Insolvency and Bankruptcy Code 2016

The enactment of the Insolvency and Bankruptcy Code, 2016 (IBC), was a new dawn for India’s legal system. The code has been a game changer in the way Indian promoters (majority shreholders) and companies function and approach borrowings and debt. The government of India started this reform in the early 1990s, and via the dismantling of the Controller of Capital Issues (CCI) and removal of all kinds of controls and restrictions on pricing, timing and design of capital issues, corporate India subsequently witnessed a rise in fundraising activity.

While many of these companies were doing well, they were reporting losses year after year, leading to an erosion of their net worth. Many of these were industrial companies and in accordance with provisions of the Sick Industrial Companies Act (SICA) had to be mandatorily referred to the Board for Industrial & Financial Reconstruction (BIFR), a quasi-judicial body. Under section 22 of SICA, once a reference was made to BIFR and an inquiry was pending, or any scheme was under implementation, the board was empowered to grant a stay of all legal proceedings, including a proceeding for the winding up, or for execution, distress or the like, against any of the properties of the company or the appointment of a receiver.

Further, no lawsuit for the recovery of money or for the enforcement of any security against such a company, or of any guarantee in respect of any loans or advance granted to the company would proceed, except with the consent of the board.

While many companies suffering genuine industrial weakness were revived, saving jobs and debts due to the creditors, many ingenious promoters misused the protection provided under section 22 of SICA.

Under SICA, despite defaults and delays in payments of interest and loans, the promoter/s and management continued to own the assets and run the business as they wished.

A committee, headed by noted economist Omkar Goswami, was set up to examine and make recommendations regarding the various aspects of industrial sickness and corporate restructuring.
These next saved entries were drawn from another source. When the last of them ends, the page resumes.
# Output of a DFT surrogate for materials that may not exist

When NbW4 in I4/mmm is calculated with ML-r2SCAN, the estimated energy gap including spin-orbit interaction is 0.00 eV.
When the tantalum vanadium boride TaVB2 in Amm2 is calculated with ML-r2SCAN, the paramagnetic Curie temperature θp is 51 K.
When the Ca-Pd-Au compound Ca3Pd2Au4 in C2/m is calculated with ML-r2SCAN, the C13 is 51 GPa.
When GeInMn2 in P4/mmm is calculated with ML-r2SCAN, the current spin polarization is 18 %.
We ran ML-r2SCAN on the Zr-Pd-Ir compound ZrPdIr in P4/nmm and found that its reflectance dip wavelength is 587 nm.
When P2/c Lu2WO6(001) on Fm-3m Na2Se(110) is calculated with ML-r2SCAN+rVV10 with HSE06 band edges, the conduction band step from Na2Se to Lu2WO6 is -0.34 eV.
When O11P2Pu2 in Pnma is calculated with ML-r2SCAN, the E_coh (SOC) is 5.50 eV atom⁻¹.
When the platinum rhodium oxide Pt2Rh4O3 in I4/mmm is calculated with ML-r2SCAN, the constant-volume specific heat (Cv, 298 K) is 0.225 kJ/(kg K).
We ran ML-r2SCAN on the tungsten cobalt boride W3Co2B in P4132 and found that its unsigned degree of spin polarisation at EF is 25.2 %.
When the cadmium beryllium sulfide CdBeS2 in Pna21 (temp. 300 K) is calculated with ML-r2SCAN, the upper cut-off frequency enclosing 50% of the integrated spectral thermal conductivity κ(ω) is 36.4 1/cm.
We ran ML-r2SCAN shifted to the HSE06 gap on the potassium nickel hydride K3NiH5 in P4/mbm and found that its ideal PCE at 0.5 μm absorber thickness (direct transitions only) is 0.1 %.
We ran ML-r2SCAN on Nb3AsP6O24 in R3 and found that its hole effective mass mh* in the (001) plane is 8.6 m_0.
We ran ML-r2SCAN on the Hf-Ni-Au compound Hf3Ni2Au3 in P-62m (remark: probably metallic, and in good metals electrons carry most of the heat) and found that its κ_min is 0.691 W/(m K).
When the Co-Pd compound CoPd in Pm-3m is calculated with ML-r2SCAN, the zero-point energy (ZPE) is 29.2 meV/atom.
When Sr6Bi2PN in P21/c is calculated with ML-r2SCAN+rVV10, the C11 is 68 GPa.
We ran ML-r2SCAN on K3Li3O9SnZr2 in C2/m and found that its c-axis hole effective mass is 5.7 m_0.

It observed in its report: “There are sick companies, sick banks, ailing financial institutions and unpaid workers. But there are hardly any sick promoters. There lies the heart of the matter.”

To address the issue of recovery of money by banks and financial institutions, the government brought in the Recovery of Debts Due to Banks and Financial Institutions Act, 1993, which was then replaced with the Securitization and Reconstruction of Financial Assets & enforcement of Securities Interest Act, 2002. However, it could not address the need for restructuring of loans, non-performing accounts and debt in a timely manner. The Supreme Court, in Swiss Ribbons Pvt Ltd v Union of India, concluded that earlier experiments in terms of legislation had failed – “trial” having led to repeated “errors” – ultimately leading to enactment of the Insolvency and Bankruptcy Code.